=== PAGE EXCERPT ===
Description of Fiscal Year 2017 Plan-Based Awards

Non-Equity Incentive Plan Awards

As described above in the CD&A, we maintain two non-equity incentive plans applicable to our NEOs: our CEO Bonus Plan for Mr. Maheswaran and our Executive Bonus Plan for our other NEOs. These plans generally provide a cash payout only in the event certain pre-established Company and business unit performance objectives are met. Under the plans, each NEO has a targeted bonus potential expressed as a percentage of the NEO’s base salary. In fiscal year 2017, payouts to Mr. Maheswaran were based on our non-GAAP operating income; net revenue growth; net revenue growth and EPS growth compared to certain peer companies; and our Board’s assessment of his individual performance. For our other NEOs, payouts were based on our non-GAAP operating income and assessments of business unit and individual performance by our CEO and the Compensation Committee. The applicable performance criteria and targets in place for fiscal year 2017 under our CEO Bonus Plan and the criteria for assessing performance under our Executive Bonus Plan, and the payouts under these plans for our NEOs for fiscal year 2017, are discussed in detail above in the CD&A. Awards under these plans are generally only paid to executives who are employed by the Company on the date awards are paid, which generally occurs in the first quarter following the end of the applicable fiscal year.

Equity Incentive Plan Awards

In fiscal year 2017, we granted four types of equity incentive awards to our NEOs: “non-qualified” stock options (“NQSOs”); Time-Based Units (“RSUs”); Performance-Based Units (“PSUs”); and Executive Ownership Restricted Stock Units (“OSUs”). The NQSOs are “non-qualified” stock options, meaning that they are not intended as “incentive” stock options under Section 422 of the Internal Revenue Code of 1986, as amended. The material terms of the NQSOs, RSUs, PSUs and OSUs are described in the CD&A under the heading “Summary of our Current Executive Compensation Programs – Equity Incentive Awards.”

=== WORK TO BE COMPLETED ===
List all the types of equity incentive awards granted to the NEOs in fiscal year 2017, according to the text on plan-based awards above.

=== DATA RECORDS ===
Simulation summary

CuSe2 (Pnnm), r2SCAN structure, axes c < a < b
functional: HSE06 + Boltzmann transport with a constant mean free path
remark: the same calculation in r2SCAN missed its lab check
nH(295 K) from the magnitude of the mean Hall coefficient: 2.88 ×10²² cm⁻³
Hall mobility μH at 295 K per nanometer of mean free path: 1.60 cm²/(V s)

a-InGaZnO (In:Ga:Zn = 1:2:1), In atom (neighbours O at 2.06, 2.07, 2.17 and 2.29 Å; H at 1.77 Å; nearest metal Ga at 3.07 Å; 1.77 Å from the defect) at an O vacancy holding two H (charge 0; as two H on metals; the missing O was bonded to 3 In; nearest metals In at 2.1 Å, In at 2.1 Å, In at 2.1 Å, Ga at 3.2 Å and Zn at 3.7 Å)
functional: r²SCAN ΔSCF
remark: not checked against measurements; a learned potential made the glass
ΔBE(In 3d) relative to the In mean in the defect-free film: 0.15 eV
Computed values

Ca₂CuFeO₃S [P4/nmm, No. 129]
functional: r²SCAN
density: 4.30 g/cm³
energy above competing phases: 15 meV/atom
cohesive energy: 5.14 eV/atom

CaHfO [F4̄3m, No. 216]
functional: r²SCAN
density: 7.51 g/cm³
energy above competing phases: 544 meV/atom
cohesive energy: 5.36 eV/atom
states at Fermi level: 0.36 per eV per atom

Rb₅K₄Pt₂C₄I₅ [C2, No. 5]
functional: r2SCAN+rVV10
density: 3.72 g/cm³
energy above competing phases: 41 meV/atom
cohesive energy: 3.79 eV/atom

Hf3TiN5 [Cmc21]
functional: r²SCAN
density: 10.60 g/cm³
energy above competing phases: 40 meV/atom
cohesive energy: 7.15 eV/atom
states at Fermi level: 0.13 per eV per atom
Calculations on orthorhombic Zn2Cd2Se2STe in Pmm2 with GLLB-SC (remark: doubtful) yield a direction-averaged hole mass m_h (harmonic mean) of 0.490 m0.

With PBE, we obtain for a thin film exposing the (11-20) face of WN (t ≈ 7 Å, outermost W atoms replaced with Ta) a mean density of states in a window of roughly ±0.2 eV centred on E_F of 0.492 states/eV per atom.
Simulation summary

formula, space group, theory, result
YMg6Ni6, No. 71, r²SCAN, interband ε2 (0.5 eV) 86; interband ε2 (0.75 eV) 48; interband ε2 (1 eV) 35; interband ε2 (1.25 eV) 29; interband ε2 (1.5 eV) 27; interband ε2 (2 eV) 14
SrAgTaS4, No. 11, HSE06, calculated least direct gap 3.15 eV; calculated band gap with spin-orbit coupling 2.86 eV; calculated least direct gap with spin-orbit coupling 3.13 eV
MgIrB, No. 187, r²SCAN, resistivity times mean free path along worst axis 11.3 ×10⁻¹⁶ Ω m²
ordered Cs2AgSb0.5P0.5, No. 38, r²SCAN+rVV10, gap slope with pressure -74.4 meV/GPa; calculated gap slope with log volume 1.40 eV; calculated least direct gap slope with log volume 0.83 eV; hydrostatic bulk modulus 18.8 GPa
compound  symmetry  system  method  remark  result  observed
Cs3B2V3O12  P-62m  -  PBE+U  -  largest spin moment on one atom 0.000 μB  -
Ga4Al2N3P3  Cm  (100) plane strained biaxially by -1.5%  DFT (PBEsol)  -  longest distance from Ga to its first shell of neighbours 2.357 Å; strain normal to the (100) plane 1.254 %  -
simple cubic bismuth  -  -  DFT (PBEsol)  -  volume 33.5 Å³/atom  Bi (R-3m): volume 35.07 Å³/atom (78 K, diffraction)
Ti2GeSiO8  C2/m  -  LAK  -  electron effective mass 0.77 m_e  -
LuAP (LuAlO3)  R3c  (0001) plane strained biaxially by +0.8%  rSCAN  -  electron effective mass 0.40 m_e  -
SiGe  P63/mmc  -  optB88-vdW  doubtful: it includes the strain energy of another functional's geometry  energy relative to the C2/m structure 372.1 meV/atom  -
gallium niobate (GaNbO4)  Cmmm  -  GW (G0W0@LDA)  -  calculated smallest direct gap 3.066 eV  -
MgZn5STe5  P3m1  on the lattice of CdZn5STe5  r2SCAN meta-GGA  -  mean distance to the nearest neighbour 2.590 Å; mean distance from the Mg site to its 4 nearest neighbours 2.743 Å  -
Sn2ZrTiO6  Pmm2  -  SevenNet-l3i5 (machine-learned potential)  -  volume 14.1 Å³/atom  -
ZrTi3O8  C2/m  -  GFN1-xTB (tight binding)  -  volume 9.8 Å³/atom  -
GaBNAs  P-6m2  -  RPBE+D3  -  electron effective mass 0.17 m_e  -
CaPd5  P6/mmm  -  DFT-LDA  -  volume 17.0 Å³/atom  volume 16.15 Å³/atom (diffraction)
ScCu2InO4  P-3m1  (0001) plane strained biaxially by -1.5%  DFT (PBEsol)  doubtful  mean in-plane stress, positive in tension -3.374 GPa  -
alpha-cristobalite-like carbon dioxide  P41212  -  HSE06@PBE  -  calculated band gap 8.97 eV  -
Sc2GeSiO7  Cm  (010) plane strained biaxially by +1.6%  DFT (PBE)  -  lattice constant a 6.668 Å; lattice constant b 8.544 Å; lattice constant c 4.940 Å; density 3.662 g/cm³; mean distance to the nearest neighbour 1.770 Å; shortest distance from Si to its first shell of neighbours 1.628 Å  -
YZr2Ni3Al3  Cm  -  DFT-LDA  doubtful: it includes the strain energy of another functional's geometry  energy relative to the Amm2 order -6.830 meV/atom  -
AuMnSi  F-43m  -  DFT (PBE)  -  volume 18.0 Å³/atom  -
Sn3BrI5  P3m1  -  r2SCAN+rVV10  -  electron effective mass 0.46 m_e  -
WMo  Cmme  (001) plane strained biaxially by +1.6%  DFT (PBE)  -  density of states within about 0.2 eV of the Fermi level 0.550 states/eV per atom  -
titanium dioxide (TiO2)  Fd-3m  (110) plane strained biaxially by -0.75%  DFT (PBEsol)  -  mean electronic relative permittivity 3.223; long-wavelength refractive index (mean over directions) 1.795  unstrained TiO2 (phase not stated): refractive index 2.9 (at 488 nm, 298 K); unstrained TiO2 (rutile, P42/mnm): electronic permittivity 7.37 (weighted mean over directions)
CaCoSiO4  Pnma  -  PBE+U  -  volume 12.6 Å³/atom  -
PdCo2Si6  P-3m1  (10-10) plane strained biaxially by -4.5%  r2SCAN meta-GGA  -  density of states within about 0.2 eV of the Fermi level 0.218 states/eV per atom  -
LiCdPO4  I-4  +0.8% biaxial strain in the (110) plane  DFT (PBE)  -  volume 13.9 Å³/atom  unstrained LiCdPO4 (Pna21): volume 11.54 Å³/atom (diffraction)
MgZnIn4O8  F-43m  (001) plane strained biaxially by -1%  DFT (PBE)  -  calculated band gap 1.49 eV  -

--

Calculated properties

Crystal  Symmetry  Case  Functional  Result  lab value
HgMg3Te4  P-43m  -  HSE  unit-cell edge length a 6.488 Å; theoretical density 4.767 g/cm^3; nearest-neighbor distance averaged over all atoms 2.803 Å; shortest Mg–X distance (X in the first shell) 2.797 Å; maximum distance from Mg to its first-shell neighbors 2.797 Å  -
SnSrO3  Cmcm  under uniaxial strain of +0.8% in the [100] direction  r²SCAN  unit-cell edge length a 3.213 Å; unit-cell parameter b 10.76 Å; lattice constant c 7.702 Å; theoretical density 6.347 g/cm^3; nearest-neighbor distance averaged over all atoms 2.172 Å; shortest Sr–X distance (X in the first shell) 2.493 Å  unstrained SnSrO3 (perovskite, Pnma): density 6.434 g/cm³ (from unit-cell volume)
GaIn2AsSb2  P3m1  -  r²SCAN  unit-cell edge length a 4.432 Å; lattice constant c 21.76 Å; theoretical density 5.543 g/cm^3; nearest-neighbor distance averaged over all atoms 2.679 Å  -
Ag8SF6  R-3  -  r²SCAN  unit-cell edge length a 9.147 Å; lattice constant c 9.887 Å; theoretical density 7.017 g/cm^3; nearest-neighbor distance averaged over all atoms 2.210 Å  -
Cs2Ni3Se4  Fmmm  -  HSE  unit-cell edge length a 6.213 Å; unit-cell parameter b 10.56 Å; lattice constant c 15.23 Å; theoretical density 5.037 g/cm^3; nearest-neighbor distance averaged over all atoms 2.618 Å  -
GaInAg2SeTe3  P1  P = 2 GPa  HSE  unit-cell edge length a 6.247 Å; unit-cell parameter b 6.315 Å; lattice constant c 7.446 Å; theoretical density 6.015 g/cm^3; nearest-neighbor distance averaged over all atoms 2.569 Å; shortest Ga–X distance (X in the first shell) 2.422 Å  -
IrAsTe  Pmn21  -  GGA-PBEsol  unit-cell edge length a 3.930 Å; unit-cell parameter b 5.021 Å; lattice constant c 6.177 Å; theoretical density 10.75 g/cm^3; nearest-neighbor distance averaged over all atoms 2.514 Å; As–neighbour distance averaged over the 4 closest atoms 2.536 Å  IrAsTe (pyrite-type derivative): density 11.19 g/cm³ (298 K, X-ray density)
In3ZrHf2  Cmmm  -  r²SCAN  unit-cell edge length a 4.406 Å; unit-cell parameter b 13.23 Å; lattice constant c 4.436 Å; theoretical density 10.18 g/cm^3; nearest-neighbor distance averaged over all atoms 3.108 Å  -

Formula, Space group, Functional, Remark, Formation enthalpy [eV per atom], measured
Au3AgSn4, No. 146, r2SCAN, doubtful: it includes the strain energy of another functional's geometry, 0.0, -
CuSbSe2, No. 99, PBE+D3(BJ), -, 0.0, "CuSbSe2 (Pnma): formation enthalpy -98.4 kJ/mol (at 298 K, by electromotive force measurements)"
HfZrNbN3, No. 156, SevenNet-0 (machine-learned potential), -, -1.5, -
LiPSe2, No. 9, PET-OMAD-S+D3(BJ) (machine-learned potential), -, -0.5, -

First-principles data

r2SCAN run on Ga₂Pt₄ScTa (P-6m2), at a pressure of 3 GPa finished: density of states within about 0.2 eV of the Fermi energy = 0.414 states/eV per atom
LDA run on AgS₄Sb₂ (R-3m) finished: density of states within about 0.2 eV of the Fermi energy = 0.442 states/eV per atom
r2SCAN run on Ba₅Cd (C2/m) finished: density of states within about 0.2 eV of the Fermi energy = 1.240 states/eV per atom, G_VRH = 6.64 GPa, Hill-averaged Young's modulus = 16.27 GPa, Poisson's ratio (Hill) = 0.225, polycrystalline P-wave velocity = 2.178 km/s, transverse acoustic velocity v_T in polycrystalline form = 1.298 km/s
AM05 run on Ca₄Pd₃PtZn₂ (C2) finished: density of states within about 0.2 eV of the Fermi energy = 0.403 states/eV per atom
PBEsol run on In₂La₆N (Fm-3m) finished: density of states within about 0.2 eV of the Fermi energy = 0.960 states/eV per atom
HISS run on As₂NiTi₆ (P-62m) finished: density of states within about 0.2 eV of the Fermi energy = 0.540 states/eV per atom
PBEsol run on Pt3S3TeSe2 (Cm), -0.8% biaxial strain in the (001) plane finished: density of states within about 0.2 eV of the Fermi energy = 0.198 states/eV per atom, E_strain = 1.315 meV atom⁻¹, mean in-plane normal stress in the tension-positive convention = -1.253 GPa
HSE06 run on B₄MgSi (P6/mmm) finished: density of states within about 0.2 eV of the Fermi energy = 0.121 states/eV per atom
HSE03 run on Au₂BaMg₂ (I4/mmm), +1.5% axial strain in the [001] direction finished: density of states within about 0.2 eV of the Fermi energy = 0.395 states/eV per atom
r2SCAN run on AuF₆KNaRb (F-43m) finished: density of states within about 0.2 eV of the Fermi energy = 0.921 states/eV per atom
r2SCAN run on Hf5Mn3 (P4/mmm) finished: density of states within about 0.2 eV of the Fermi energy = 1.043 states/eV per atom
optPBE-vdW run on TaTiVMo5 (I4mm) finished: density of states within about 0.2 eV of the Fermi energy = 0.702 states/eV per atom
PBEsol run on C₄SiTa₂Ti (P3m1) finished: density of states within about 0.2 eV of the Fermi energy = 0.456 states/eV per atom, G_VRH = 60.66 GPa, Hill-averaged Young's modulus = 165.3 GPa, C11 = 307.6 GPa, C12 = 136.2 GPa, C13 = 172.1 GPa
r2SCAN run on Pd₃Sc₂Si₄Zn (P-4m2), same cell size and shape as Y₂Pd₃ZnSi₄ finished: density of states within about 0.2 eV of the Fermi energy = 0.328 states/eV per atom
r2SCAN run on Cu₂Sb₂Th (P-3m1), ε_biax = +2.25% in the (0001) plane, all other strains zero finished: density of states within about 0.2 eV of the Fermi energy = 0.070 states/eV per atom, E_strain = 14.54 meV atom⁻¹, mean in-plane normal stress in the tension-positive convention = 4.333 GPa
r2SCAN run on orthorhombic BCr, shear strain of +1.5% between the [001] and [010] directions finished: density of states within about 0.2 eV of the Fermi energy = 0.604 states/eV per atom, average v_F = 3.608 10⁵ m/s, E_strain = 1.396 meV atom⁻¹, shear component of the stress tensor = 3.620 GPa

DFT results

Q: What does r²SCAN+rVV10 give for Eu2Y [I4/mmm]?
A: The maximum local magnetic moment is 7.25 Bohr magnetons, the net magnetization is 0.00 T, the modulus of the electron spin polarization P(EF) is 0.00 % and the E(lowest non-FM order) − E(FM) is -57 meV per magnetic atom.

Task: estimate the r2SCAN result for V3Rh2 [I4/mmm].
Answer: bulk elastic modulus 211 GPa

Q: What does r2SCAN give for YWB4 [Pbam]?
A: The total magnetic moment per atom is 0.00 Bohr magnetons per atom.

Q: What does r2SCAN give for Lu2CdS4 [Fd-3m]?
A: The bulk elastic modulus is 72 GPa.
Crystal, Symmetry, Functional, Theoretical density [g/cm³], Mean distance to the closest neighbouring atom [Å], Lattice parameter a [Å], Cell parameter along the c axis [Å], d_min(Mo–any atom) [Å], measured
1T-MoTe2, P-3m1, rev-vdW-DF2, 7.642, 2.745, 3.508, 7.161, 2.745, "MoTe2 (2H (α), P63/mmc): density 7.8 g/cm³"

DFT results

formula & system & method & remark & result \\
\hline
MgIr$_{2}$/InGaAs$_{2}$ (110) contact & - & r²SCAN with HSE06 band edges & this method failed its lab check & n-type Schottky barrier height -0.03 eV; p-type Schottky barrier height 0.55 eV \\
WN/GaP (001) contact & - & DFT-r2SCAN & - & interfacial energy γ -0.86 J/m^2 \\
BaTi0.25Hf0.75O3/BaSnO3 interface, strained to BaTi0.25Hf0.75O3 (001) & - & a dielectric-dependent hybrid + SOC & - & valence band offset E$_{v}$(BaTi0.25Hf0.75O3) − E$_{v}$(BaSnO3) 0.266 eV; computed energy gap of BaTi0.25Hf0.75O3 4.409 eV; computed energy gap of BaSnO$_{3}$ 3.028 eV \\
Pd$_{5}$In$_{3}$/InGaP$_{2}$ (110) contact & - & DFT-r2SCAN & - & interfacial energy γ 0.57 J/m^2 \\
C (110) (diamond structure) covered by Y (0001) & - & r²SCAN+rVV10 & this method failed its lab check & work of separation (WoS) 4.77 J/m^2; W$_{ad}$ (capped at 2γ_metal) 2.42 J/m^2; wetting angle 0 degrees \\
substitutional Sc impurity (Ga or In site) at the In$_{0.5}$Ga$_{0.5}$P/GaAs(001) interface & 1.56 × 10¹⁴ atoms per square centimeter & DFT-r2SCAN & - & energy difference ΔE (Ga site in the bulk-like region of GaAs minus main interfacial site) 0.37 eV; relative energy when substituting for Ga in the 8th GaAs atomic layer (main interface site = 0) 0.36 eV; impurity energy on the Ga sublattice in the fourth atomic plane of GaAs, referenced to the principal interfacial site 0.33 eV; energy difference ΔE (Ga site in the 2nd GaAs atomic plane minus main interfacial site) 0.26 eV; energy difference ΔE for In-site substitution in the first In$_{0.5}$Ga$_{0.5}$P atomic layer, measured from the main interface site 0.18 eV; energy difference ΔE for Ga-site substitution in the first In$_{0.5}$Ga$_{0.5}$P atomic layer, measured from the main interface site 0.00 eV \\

=== ANSWER BELOW ===
- “Non-qualified” stock options (NQSOs)
- Time-Based Units (RSUs)
- Performance-Based Units (PSUs)
- Executive Ownership Restricted Stock Units (OSUs)